Exercise objective:
According to the 5.5agze 20v engine build thread, what is the final displacement of the 5.5 engine?

+++ Reading passage

UPDATE: 5.5agze 20v coming Spring 2015 by gaijin_rokurunner

By diyauto
( 4 )

19 minute(s) of a 106 minute read

1-17-2013

5.5 is a completely square engine 83mm stroke and 83mm bore final displacement 1796cc


well yeah the more expensive way....best of both worlds though...more torque like the 7ag while reserving the rev-ability of the 4ag........should hit the dyno soon had an injector and O2 problem after breakin which is all sorted out now ...


1-18-2013


Acquired a piece of AE86 history today...thanks to staff at Hot Staff a piece of history will live on thru my car...a little cosmetic touch up and paint and we are in business






hey ronny you avocado hatch you parted was what inspired me to build a 20v....now after looking at what i spent your price for that engine was a steal....lol....notice your silk road headers on the engine ????

++++++
+++ Recorded information

amorphous SiBCN with 8 at.% H (Si28B24N54C8H10 model), reaction Si-C + H2 → Si-H + H-C of one molecule with one Si-C bond, for one representative 1.9 Å Si–C bond, attacked Si coordinated by 3 N and 1 C, leaving C by 2 B and 2 Si, at 99°, 107° and 119° to the breaking bond
functional: r2SCAN on r2SCAN+rVV10 geometries
remark: not checked against measurements; the glass is a bond-switching model; this glass's gap and easiest reactions may be those of defects
initial-state energy (molecule next to the bond) referenced to the free gas and the bare glass: -0.08 eV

| formula | symmetry | case | theory | remark | average volume per atom [Å^3/atom] | lab value |
|---|---|---|---|---|---|---|
| CuO | Fm-3m | - | r2SCAN+rVV10 | - | 9.1 | CuO (C2/c): volume = 10.13 Å³/atom (diffraction) |
| baddeleyite-type TiO2 | P2_1/c | under biaxial strain of -1.5% in the (001) plane | r2SCAN | - | 9.5 | unstrained TiO2 (P21/c): volume = 8.68 Å³/atom (diffraction) |
| ordered SrGa0.5Al3.5 | P-4m2 | - | mBEEF | - | 22.1 | - |
| Bi1 In1 S6 Sb2 | Cm | at 4 GPa | HSE06+D3(BJ) | - | 21.6 | - |
| bixbyite In2O3 | - | under biaxial strain of +1.2% in the (001) plane | PET-OMAD-S+D3(BJ) (machine-learned potential) | - | 13.1 | unstrained In2O3 (Ia-3): volume = 12.94 Å³/atom (diffraction) |
| Ca2 O5 Rb1 Ta1 | Immm | - | CAM-B3LYP | - | 14.7 | - |
| In3 N1 P2 Sc6 | C2/m | - | SOGGA11 | - | 21.4 | - |
| KTlI2 | R3m | +1.5% uniaxial strain along [11-20] | SG4 | - | 43.3 | - |
| ordered CsK0.5Rb0.5AuP | Pm | at 4 GPa | PBEsol | - | 27.2 | - |
| ordered MgS0.2Se0.2Te0.6 | R3m | under uniaxial strain of +0.8% in the [0001] direction | PET-MAD-S 1.6+D3(BJ) (machine-learned potential) | - | 29.3 | - |
| Al2 Co7 | P-3m1 | - | HSE03 | doubtful | 12.0 | - |
| O3 Rb2 Te1 | P321 | - | HISS | - | 23.0 | O3 Rb2 Te1 (C2/m): volume = 22.73 Å³/atom (diffraction) |
| Ba1 Cr1 F6 | R-3m | at 4 GPa | r2SCAN | - | 13.1 | Ba1 Cr1 F6 (R-3m) at ambient pressure: volume = 13.83 Å³/atom (diffraction) |
| Mo1 Ta1 W2 | Immm | at 16 GPa | LDA | - | 14.9 | - |
| Cl6 Ga1 Mg1 Tl1 | P312 | - | HSE06 | - | 28.4 | - |
| Al7 Ba2 Zn1 | P-4m2 | - | revTPSS | - | 22.7 | - |
| Ag1 Ga1 Se3 Zn1 | Cm | - | PBEsol | - | 23.7 | - |
| ordered NaBa0.5Sr0.5P | P-4m2 | - | PET-OMAD-S (machine-learned potential) | - | 30.1 | - |
| As1 Ge3 Nb1 Ta1 | Cm | - | HSE06 | - | 17.6 | - |
| Cu5 Ni1 Pt2 | I4/mmm | under biaxial strain of +2% in the (100) plane | EAM (force field) | - | 12.0 | - |
| B3 In1 P1 Sb3 | Pmm2 | - | PBEsol | - | 20.1 | - |
| In2Al5Sb4As3 | R3m | - | r2SCAN | - | 28.2 | - |
| ordered Cd0.6Zn0.4S0.8Te0.2 | R3m | - | Stillinger-Weber (force field) | - | 24.4 | - |
| D03 Fe3Si | - | - | rMS-RPBEl | - | 10.8 | volume = 11.24 Å³/atom (diffraction) |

++++++

Response to the exercise:
1796cc